**Task instructions**
According to the forum discussion about the term "queer", how old were the people who cautioned one writer not to self-identify with that word?

**Document segment**
•••••

By saying aces and aros are specifically not allowed to use the term queer (instead of that the LGBTQ+ community shouldn't be using that term in general), they are basically saying aces and aros are not allowed in the LGBTQ+ community. 

 

i see what youre saying? but there's a fundamental difference between being a part of a nebulously-defined community that isn't very cohesive and reclaiming a word that has been used to degrade specific parts of that nebulously-defined community. it isn't really about not being "oppressed enough". If youre not straight or not cis, you belong in the LGBT community. if youre both cis and het (sexual or romantic) and you use the q-slur, however, you risk appropriating a volatile word that has hurt a lot of people.

 

7 hours ago, Quinoa said:

I see their point that it was once used as a slur, and not everyone who identifies as queer was affected by that. However, the term is now used as an umbrella term for the entire LGBTQ+ community. Until or unless a new umbrella term is introduced, I think the term "queer" will continue to be used. People have made a similar argument about the younger LGBTQ+ generation, which did not receive the same hate as the older LGBTQ+ generation. 

 

i would totally understand this if the q-slur had gone out of use as a slur. however, just because you might not hear it that often doesnt mean that it isnt still being used? ive had the q-slur thrown in my face before and it felt like a visceral cut. ive known people 40, 50 years old who cautioned me not to self-identify as queer because theyd had that word used against them so many times and theyd never heard it in a positive context, didnt even think it should have a positive context. i have friends who have gotten death threats from people they know and who never want to hear that word again, much less use it to describe themselves. personally, i think it is incredibly offensive that the q-slur, a literal actual slur, is being used as an umbrella term. i have no problem with people using it to identify themselves as long as it actually applies (meaning theyre either trans or sga), though i usually request people not use it around me. i do have a problem when people act like saying someone isnt allowed to use a certain word is tantamount to banning someone from a clubhouse. 

 

what im saying is its not always based on feeling? sometimes it is, but i feel that its very unfair? or probably insensitive to use a word that has never been used against you or people like you, even though other people use it sometimes.

•••••

**Source material**

{"compound": "MgCu2-type Al2Sc", "method": "DFT-r2SCAN", "density ρ [g/cm³]": 3.05, "decomposition energy (negative if stable) [meV atom⁻¹]": -53, "energy of cohesion [eV atom⁻¹]": 4.27, "electronic DOS g(E_F) [per eV per atom]": 0.57, "experimental value": "density = 3.017 g/cm³ (X-ray density)"}
{"compound": "rubidium stannate", "space_group": "Cmcm", "method": "r2SCAN+rVV10", "density ρ [g/cm³]": 4.98, "decomposition energy (negative if stable) [meV atom⁻¹]": -42, "energy of cohesion [eV atom⁻¹]": 4.10}
{"compound": "PtK2P2", "space_group": "Cmcm", "method": "DFT-r2SCAN", "density ρ [g/cm³]": 4.21, "decomposition energy (negative if stable) [meV atom⁻¹]": 20, "energy of cohesion [eV atom⁻¹]": 3.49}
{"compound": "Lu2C3Cl2", "space_group": "P-3m1", "method": "r2SCAN+D4", "density ρ [g/cm³]": 5.78}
Computed values

We ran DFT (r2SCAN) on CuV2O6 (copper metavanadate) (#2) (start: r²SCAN) and found that its band gap of the r2SCAN run from which G0W0 starts is 1.36 eV.
We ran r2SCAN+U on Zn2NiTa2O8 (#15) and found that its formation energy is -2.5 eV per atom.
When Zn2SeS (#115) is calculated with AMSET (r2SCAN's bands fitted to HSE06's, with spin-orbit coupling), the share of polar phonons in the pure crystal's scattering of holes at 300 K is 96 %, the ratio of the best axis's peak power factor with holes at 300 K by AMSET to the worst axis's at that doping is 1.0, the peak power factor with holes at 300 K by AMSET along the best axis is 17.1 μW/(cm K²), the conductivity with 10¹⁹ holes per cm³ at 300 K by AMSET is 59 S/cm and the mobility with 10¹⁹ holes per cm³ at 300 K by AMSET is 37 cm²/(V s).
When LiBa2OsO6 (Fm-3m) is calculated with r2SCAN, the formation energy is -2.3 eV per atom.
We ran r2SCAN on SmAgAs2 (#62) (remark: 4f moments left out) and found that its net magnetic moment is 0.0 μB per atom.
We ran spin-polarised G0W0 from r2SCAN (with r2SCAN+U's spin-orbit coupling added) on YCrO3 (yttrium chromite) (#62) (start: r²SCAN) and found that its band gap by G0W0 from r2SCAN with spin-orbit coupling is 3.85 eV, its splitting of the conduction edge between the spins by G0W0 from r2SCAN with spin-orbit coupling is 0.00 eV and its margin from the conduction edge up to the lowest empty d level by G0W0 from r2SCAN with spin-orbit coupling is 0.00 eV.
We ran r2SCAN+U on TiV2O4 (#74) and found that its shear modulus is 80 GPa and its Young's modulus is 199 GPa.
We ran anisotropic Eliashberg theory in r2SCAN on YNiC2 (#38) and found that its superconducting temperature by anisotropic Eliashberg theory in r2SCAN, with any correction for spin-orbit coupling is 2.1 K.
When VMnCoGa (F-43m) is calculated with r2SCAN, the formation energy is -0.2 eV per atom.
When BaGe3 (#194) is calculated with r2SCAN, the theoretical band gap is 0.0 eV. Experimentally, it has a band gap of 0 eV (P63/mmc, a metal, no gap).
We ran r2SCAN on Zr2Ge3Si (#51) and found that its bulk modulus is 120 GPa.
When La3AlO6 (#36) is calculated with Boltzmann equation in r2SCAN, the share of the lattice thermal conductivity that is tunnelling between modes at 300 K by the Boltzmann equation in r2SCAN is 12.95 %, the ratio of the best direction's lattice thermal conductivity to the worst's at 300 K by the Boltzmann equation in r2SCAN is 1.69, the lattice thermal conductivity in r2SCAN at 300 K in the worst direction is 2.25 W/(m K), the mean width of the phonons, as a share of their frequency, at 300 K by the Boltzmann equation in r2SCAN is 2.50 % and the mean lattice thermal conductivity at 300 K by the Boltzmann equation in r2SCAN is 2.97 W/(m K).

First-principles data

PET-OMat-S (machine-learned potential) run on AgCoH₆K₂ (P3̄m1) (remark: without LO-TO splitting) finished: highest optical phonon frequency at Γ = 1726 cm-1
DFT-PBEsol run on NPTi₃ (Cmcm) (remark: without LO-TO splitting) finished: highest optical phonon frequency at Γ = 648 cm-1
DFT-PBEsol run on Co2Ni3 (R-3m) (remark: without LO-TO splitting) finished: highest optical phonon frequency at Γ = 300 cm-1
PET-OMat-S (machine-learned potential) run on AuCu2Sn3 (R-3) (remark: without LO-TO splitting) finished: highest optical phonon frequency at Γ = 208 cm-1
rVV10 run on CF₂Sc₂ (P3̄m1) (remark: without LO-TO splitting) finished: highest optical phonon frequency at Γ = 634 cm-1
SevenNet-0 (machine-learned potential) run on FeNi₄Pt₃ (Immm) (remark: without LO-TO splitting) finished: highest optical phonon frequency at Γ = 223 cm-1
DFT-PBEsol run on FeGe₄NiY₂ (Amm2) (remark: without LO-TO splitting) finished: highest optical phonon frequency at Γ = 335 cm-1
DFT-PBEsol run on AuSi₂SrZn (I4̄m2) (remark: without LO-TO splitting) finished: highest optical phonon frequency at Γ = 407 cm-1
PET-OMat-S (machine-learned potential) run on BaCuPS₄ (I4̄) (remark: without LO-TO splitting) finished: highest optical phonon frequency at Γ = 494 cm-1
DFT-PBEsol run on Ag₂BaIn₂ (P4/nmm) (remark: without LO-TO splitting) finished: highest optical phonon frequency at Γ = 149 cm-1
PET-OMat-S (machine-learned potential) run on Ga₂In₃P₃Sb₂ (Cm) (remark: without LO-TO splitting) finished: highest optical phonon frequency at Γ = 321 cm-1
DFT-PBEsol run on FrNa₂P (Pmmn) (remark: without LO-TO splitting) finished: highest optical phonon frequency at Γ = 225 cm-1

DFT results

ScSe3Y in Cmcm, no. 63 by strained cells' stresses (r2SCAN+rVV10) → longitudinal elastic modulus (AMSET input) 124 GPa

According to rVV10, GaSbSSe2 in #156 has an enthalpy of formation of -0.37 eV per atom.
Calculated properties

GGA-PBEsol predicts that Ba$_{3}$Sr in P6$_{3}$/mmc, no. 194 has an Allen–Dynes logarithmic average frequency of 5.2 meV and a λ⟨ω²⟩ of 17 meV².

HSE06 hybrid DFT predicts that KO$_{3}$SbSr in R3m, no. 160 has a computed bandgap of 4.60 eV.

r2SCAN meta-GGA gives CuO$_{2}$Rh in P6$_{3}$/mmc, no. 194 a mass density of 7.04 g/cm³, an energy relative to competing phases of -36 meV per atom and an E$_{coh}$ of 4.56 eV/atom.

r2SCAN+rVV10 predicts that AlLiSb in P-3m1, no. 164 has a volume per atom of 24.1 Å3/atom.

a learned potential, quasi-harmonic to first order, on a structure that the potential relaxed and DFT didn't predicts that B$_{4}$Co$_{2}$Fe$_{3}$ in Immm, no. 71 has an orientationally averaged coefficient of linear thermal expansion α at 300 K from a machine-learned interatomic potential of 7.7 ppm/K, a mean linear thermal expansion coefficient from 300 to 1000 K predicted by a machine-learning potential of 9.3 ppm/K, an average Grüneisen parameter at 300 K from a machine-learning potential of 1.32, a MLIP-predicted isochoric thermal pressure coefficient at 300 K of 4.72 MPa/K, an α$_{a}$(300 K) from a machine-learned interatomic potential of 1.3 ppm/K and a linear thermal expansivity parallel to b at T = 300 K (machine-learned force field) of 7.7 ppm/K.

a calculation of effective masses (r2SCAN on HSE06's structure, without spin-orbit coupling) predicts that Li$_{2}$Mg$_{4}$O$_{5}$ in P-3m1, no. 164 has an average hole effective mass of 3.01 m_0, an electron effective mass for density of states calculations of 0.42 m_0, an effective electron mass m$_{n}$* in the direction of lowest mass of 0.42 m_0, an electron effective mass in the heaviest direction of 0.45 m_0, an energy of the next band above the CBM at the same k-point, relative to the CBM of 1.60 eV and a hole density-of-states effective mass of 5.26 m_0.

r2SCAN meta-GGA gives BiPbRh$_{4}$Y$_{2}$ in R-3m, no. 166 a heat of formation of -0.57 eV/atom.

PBEsol, from the optical spectrum gives BaBi$_{2}$Pt$_{2}$ in I4/mmm, no. 139 (wavelength: 633, thickness: 10) a plasma frequency of the conduction electrons of 4.15 eV.

r2SCAN meta-GGA gives Na6SnSb in P3m1 a volume per atom of 30.1 Å3/atom.

r2SCAN meta-GGA predicts that RbInH4 in F-43m has a heat of formation of -0.09 eV/atom.

r2SCAN+rVV10 gives CrFe$_{3}$H$_{4}$O$_{8}$ in R3m, no. 160 a heat of formation of -1.55 eV/atom.

evGW0 from r2SCAN gives HgKLiS$_{2}$ in P3m1, no. 156 a minimum vertical QP gap in eigenvalue-only self-consistent GW with fixed W (evGW0) of 2.23 eV.

r2SCAN+rVV10 gives MoNNa$_{3}$O$_{3}$ in Cm, no. 8 a heat of formation of -1.71 eV/atom.

PBE0 gives ilmenite-type LiTaO3 in R-3 a heat of formation of -2.77 eV/atom. Experimentally, LiTaO3 (hexagonal, R3c) has a formation enthalpy of -1419.2 kJ/mol (298 K).

HSE06 hybrid DFT predicts that GeH$_{2}$·NH$_{3}$·H$_{2}$O in P2$_{1}$/c, no. 14 has a computed smallest direct band-gap energy E$_{g}$,dir of 3.80 eV.

r2SCAN+rVV10 gives L11 CuPt a solar absorptance of a flat surface of 28 %.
{"compound": "Ga2 Sr1", "space_group": "P6/mmm", "method": "PBE+rVV10L", "theoretical Eg [eV]": 0.00}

•••••

**Answer**
They were 40, 50 years old.